On March 8, the Santa Rosa Police Narcotics Investigations Team obtained a warrant to search the property. Det. Nicholas Vlhandreas wrote in a civil complaint that upon knocking on the door and announcing themselves, officers heard movement, but no one answered.

Police used a battering ram, entered and arrested Vicini and one other person.

Inside the home, officers reported finding drug paraphernalia, as well as 7.1 grams of methamphetamine and 25.2 grams of fentanyl, Vlhandreas said.

Vicini and the other person were later charged with possession of controlled substances with intent to sell.

At this point, Abel began preparing his lawsuit against Vicini under California’s drug abatement laws. The specialized public nuisance statutes, originally approved in 1972, make landlords civilly responsible for illegal drug activities on their properties. Many states across the country have similar laws.
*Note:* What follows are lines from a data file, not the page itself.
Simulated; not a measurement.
{"formula": "Mn2VAl", "space_group": "Fm-3m", "property": "relaxed structure and ground state", "method": {"name": "BLYP", "program": "dft", "in_general": "The crystal is relaxed with density functional theory in a plane-wave PAW code, using BLYP, a GGA functional, with spin. DFT starts from a learned potential's guess (PET-MAD or PET-OMat) where that lies near the starting structure, and from the starting structure too where the guess goes far. A few collinear magnetic orders are tried wherever a moment survives, and the relaxation keeps the starting symmetry unless such an order lowers it. All this is at 0 K, for perfectly ordered crystals, without zero-point energy, spin–orbit coupling, a Hubbard U or long-range dispersion forces."}, "structure": {"cell": {"a": 5.87}, "sites": [["Mn", "8c", 0.25, 0.25, 0.25], ["V", "4a", 0, 0, 0], ["Al", "4b", 0.5, 0.5, 0.5]], "relaxed_in": "BLYP", "starting_structure": "a calculated one from the Materials Project", "before_relaxation": {"space_group": "Fm-3m", "cell": {"a": 6.061}, "sites": [["Mn", "8c", 0.25, 0.25, 0.25], ["V", "4a", 0, 0, 0], ["Al", "4b", 0.5, 0.5, 0.5]]}}, "values": {"volume_Å3_per_atom": 12.64, "density_g_per_cm3": 6.17, "formation_energy_eV_per_atom": -0.301, "band_gap_eV": 0.0, "magnetic_order": "ferrimagnetic", "net_spin_moment_μB_per_formula_unit": 1.99, "largest_atomic_spin_moment_μB": 1.39}, "notes_on_the_results": {"notes": ["Relaxed Mn₂VAl: space group Fm-3m, 4 atoms in the primitive cell, 12.64 Å³ per atom, 6.17 g/cm³", "Neighbours: Mn has 4 V at 2.54 Å, 4 Al at 2.54 Å and 6 Mn at 2.93 Å. V has 8 Mn at 2.54 Å and 6 Al at 2.93 Å. Al has 8 Mn at 2.54 Å and 6 V at 2.93 Å.", "Formation energy: −0.301 eV per atom, from α-Mn (space group I-43m, taken as ferrimagnetic, unlike the real metal), bcc V (space group Im-3m) and fcc Al (space group Fm-3m).", "Magnetism: ferrimagnetic, with a net moment of 1.99 μB per formula unit (μ₀M = 0.460 T). Spins are opposed in all of the Mn–V pairs at 2.54 Å and in none of the Mn–Mn pairs at 2.93 Å. The moments within atomic spheres, whose radii are about 0.4 of each atom's shortest bond and so grow with it, are Mn 1.39, V −0.76 μB.", "This is the lowest state found from 14 collinear starts. On the structure relaxed from parallel spins, rougher runs with fewer k-points give the states these energies in meV per Mn or V atom, by the share of pairs that are opposed: this order (all of Mn–V at 2.54 Å and none of Mn–Mn at 2.93 Å), 0; 3/4 of Mn–V at 2.54 Å and half of Mn–Mn at 2.93 Å (0.3 μB on V), +53; 2/3 of Mn–Mn at 2.93 Å (1.0 μB on Mn and no moment on V), +64. Some spins of a parallel start turned over by themselves, so there is no relaxed parallel state to compare with. The list leaves out further states, from +80 up.", "Band gap (BLYP): none, so it is a metal. The density of states at the Fermi level, averaged over about 0.1 eV, is 0.78 per eV per atom. Its spin polarisation is 97%, in favour of the minority spin. It is on the verge of being a half-metal, and isn't counted as one: the majority spin has a gap of 0.39 eV, with the Fermi level within 0.05 eV of its lower edge."]}, "run_times": {"this_calculation": ["BLYP single point, 7 runs (spin-polarised): from 5 s (4 atoms, 6×6×6 k-mesh) to 33 s (8 atoms, 864 k-points) on 4 vCPUs, summing to 85 s.", "BLYP single point (8 atoms, 432 k-points, spin-polarised, light settings): 46 s on 16 vCPUs (Intel Xeon).", "BLYP relaxation, 3 runs (spin-polarised): from 8 s (4 atoms, 9×9×9 k-mesh, 5 steps) to 14 s (8 atoms, 392 k-points, 5 steps) on 4 vCPUs, summing to 34 s.", "BLYP single point, 11 runs (light settings): from 3 s (4 atoms, 864 k-points, spin-polarised) to 9 s (8 atoms, 256 k-points, spin-polarised) on 4 vCPUs, summing to 65 s.", "BLYP single point with band energies, 2 runs (4 atoms, 16×16×16 k-mesh, spin-polarised): 8 s (bands at 145 k-points) and 9 s (bands at 5 k-points) on 4 vCPUs (Intel Xeon).", "Together these used 26 vCPU-minutes."]}}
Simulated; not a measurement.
{"formula": "CaAg3", "space_group": "R-3m", "property": "orbital make-up of the electronic states", "method": {"name": "r²SCAN, with Löwdin's projections of the states", "program": "our DFT code", "known_error": "In our tests on 61 crystals, our DFT code and VASP agreed within 0.05 eV on a centre and 1 point on a share nine times in ten, but another choice of orbitals often changes a share by 10 to 60% of itself, and typically moves a centre by 0.1 eV, or by 0.3 for an early metal's d and 0.7 for a metal's p."}, "notes": ["Our DFT code projects the states on free atoms' orbitals, made orthogonal by Löwdin's method, and our own script averages over energy, so counts and shares are approximate.", "A shell's centre is the mean energy of the middle 80% of its filled states, over all its element's atoms, and its marks are the means around their 10% and 90% points. Its count includes its share of the bonds, so a formally empty shell has one too.", "Energies are from the Fermi level, and states are counted down to −12 eV. A shell may have gaps between its marks, so its centre is a mean and needn't be a level. Weight in a distant band can pull a mark far out, and the centre too.", "Densities of states are of both spins, and are converged to about 5%, except beside narrow peaks and in dips. Those at the Fermi level are averaged over about 0.1 eV, so beside a steep edge they take in its tail.", "The empty d shell of Ca is projected on for the shares, and not for the counts.", "The d shell of Ca is wide enough to take in part of the neighbours' states, so its weight at the Fermi level can be too high."], "caution": "Some of these results are doubtful; see the notes after them.", "values": {"filled_shells": {"Ag 4d": {"electrons_per_atom": 9.9, "centre_eV": -4.97, "lower_mark_eV": -6.1, "upper_mark_eV": -3.8}}, "states_at_the_fermi_level_per_eV_per_atom": 0.33, "mean_states_per_eV_per_atom_in_ranges_from_the_fermi_level": {"−1.5 to 0 eV": 0.3, "−0.3 to 0 eV": 0.34, "0 to 0.3 eV": 0.44, "0 to 1.5 eV": 0.5}, "shares_at_the_fermi_level_percent": {"Ca 3d": 31, "Ag 4d": 8, "the rest": 61}, "states_at_the_fermi_level_per_eV_per_atom_of_its_element": {"Ca 3d": 0.4, "Ag 4d": 0.036}}, "structure": {"cell": {"a": 5.651, "c": 27.709}, "sites": [["Ca", "3a", 0, 0, 0], ["Ca", "6c", 0, 0, 0.1409], ["Ag", "3b", 0, 0, 0.5], ["Ag", "6c", 0, 0, 0.3332], ["Ag", "18h", 0.1654, 0.8346, 0.2496]], "relaxed_in": "r²SCAN", "starting_structure": "a calculated one from the Alexandria database"}, "ground_state": {"method": "r²SCAN", "program": "our DFT code", "energy_above_hull_meV_per_atom": 15, "magnetic_order": "none"}, "notes_on_the_results": {"notes": ["Within 1.5 eV of the Fermi level the density of states, per eV and atom and averaged over about 0.1 eV, is highest (0.59) at +0.75 eV. Within 1.5 eV of the Fermi level it is lowest (0.24) at −1.20 eV.", "The rest of the states lies in shells that aren't named, such as most elements' outer s, or in no orbital, as between the atoms. At the Fermi level it is so large that the named shells are a poor description. Most metals' empty p shells aren't projected on, so their neighbours' counts and shares take in part of that weight.", "The remaining notes are on the crystal's structure and ground state.", "Learned potentials relaxed some other structures of this formula and put them higher, and DFT didn't calculate them, so one may still be lower."]}, "run_times": {"this_property": ["Our DFT code, r²SCAN single point with density of states, 2 runs (12 atoms, 8×8×8 k-mesh, 14×14×14 k-mesh for the density of states): 50 to 88 s each on 16 vCPUs (Intel Xeon).", "Of these, the runs added for the analysis of the shells (methods run: r²SCAN) used 13 vCPU-minutes.", "Of these, the runs added for the analysis of the Fermi level (methods run: r²SCAN) used 23 vCPU-minutes.", "A calculation may also rest on runs that weren't added for it."]}}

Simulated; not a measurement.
{"formula": "Ba2SrAu", "space_group": "Cmcm", "property": "magnetic ground state among collinear orders", "method": {"name": "r²SCAN", "program": "dft", "known_error": "On metals with no moment on V to Ni or in an f shell in our tests, it told rightly whether a magnet has a net moment or is an antiferromagnet in 4 of 7, gave moments to 7 of 18 that have no magnetic order, and made weak magnets' moments several times too large. Its competing phases and elements may have used any of our builds. Put on one zero, their energies agreed within 0.13 meV per atom in nine of ten, but about one magnetic run in fifty ended in another state."}, "notes": ["The values with spin–orbit coupling rest on a further run, with no atom moved and the spins started along c. All the others leave it out.", "The polarisation is averaged over about 0.1 eV.", "r²SCAN can give a metal moments that are too large, or that the real one lacks, and can choose the wrong order."], "caution": "Some of these results are doubtful; see the notes after them.", "structure": {"cell": {"a": 4.417, "b": 14.663, "c": 11.398}, "sites": [["Ba", "8f", 0, 0.1405, 0.0747], ["Sr", "4c", 0, 0.4054, 0.25], ["Au", "4c", 0, 0.7515, 0.25]], "relaxed_in": "r²SCAN", "starting_structure": "a calculated one from the Alexandria database"}, "values": {"magnetic_order": "ferromagnetic", "kind_of_order_is_decided_in_this_method": false, "net_moment_μB_per_formula_unit": 0.35, "magnetisation_T": 0.022, "spin_polarisation_at_fermi_level_percent": 26, "with_spin_orbit": {"net_spin_moment_μB_per_formula_unit": 0.31}, "without_it_on_the_same_k_points": {"net_spin_moment_μB_per_formula_unit": 0.29}, "list_of_orders": [{"order": "parallel spins", "energy_meV_per_magnetic_atom": 0}, {"order": "no moments", "energy_meV_per_magnetic_atom": 43}]}, "ground_state": {"method": "r²SCAN", "program": "dft", "energy_above_hull_meV_per_atom": 24}, "notes_on_the_results": {"notes": ["By their coarse meshes of k-points, the list's energies can be several meV off.", "Another structure of this formula, one from Alexandria in space group Pnna, lies 12 meV per atom below the crystal.", "The magnetic order is undecided, since no order with opposed spins was tried. The values are for parallel spins. The moment lies between the atoms.", "This is the lowest state found from two collinear starts. The list's distances and energies, per Au, are from rougher runs with fewer k-points, on the structure relaxed from parallel spins. With the two compared states relaxed and with the full k-points, the best other state lies 38 meV per Au higher. Most of the moment lies outside the spheres of the atoms that count as magnetic, so these energies aren't couplings between those atoms' spins."]}}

A city bringing a lawsuit under these statutes must show evidence of drug dealing. But the burden of proof is lower than if the city were to attempt to hold a property owner criminally liable for that activity, making it a more accessible tool to municipalities and law enforcement in shuttering homes, issuing fines and shutting down narcotics operations.

Even if they could prove that Vicini was criminally liable, officials said, that wouldn’t necessarily have solved the underlying problem.

“A lot of times, what you see with these nuisance houses is that we’re out there, we’ve made arrests, but the problem still persists,” said Marincik, who heads the Santa Rosa Police Department investigations unit.

Getting ‘creative’

Five days after Vicini was arrested and released, according to court documents, the police found someone using fentanyl on the front doorstep of Vicini’s Cooper Drive property.

“Ultimately, to resolve the issue, it’s difficult to rely on criminal charges. We need to be creative, we need to see what tools we have available to us,” Marincik said.

On March 30, Code Enforcement Officer Megan Lackie served Vicini with a seven-day “cease and desist” letter. Attached was a draft copy of Abel’s drug abatement complaint, which he hoped he would not have to file, if Vicini agreed to work with him to stop the illicit activities.

“Upon hand-serving the complaint on him, Vicini’s only response was ‘I’m sorry,’” Lackie said in court documents.

According to police, two hours after he was served, neighbors reported that his home was again “open for business.”

A Sonoma County Superior Court judge allowed authorities to take control of the house in September.

Alongside the one-year closure of the duplex, Vicini was fined $48,478, which included $25,000 for violating health and safety laws, $21,125 for legal fees and $2,353 for code enforcement costs. California Victim Restitution Fund will receive $12,500 of the judgment.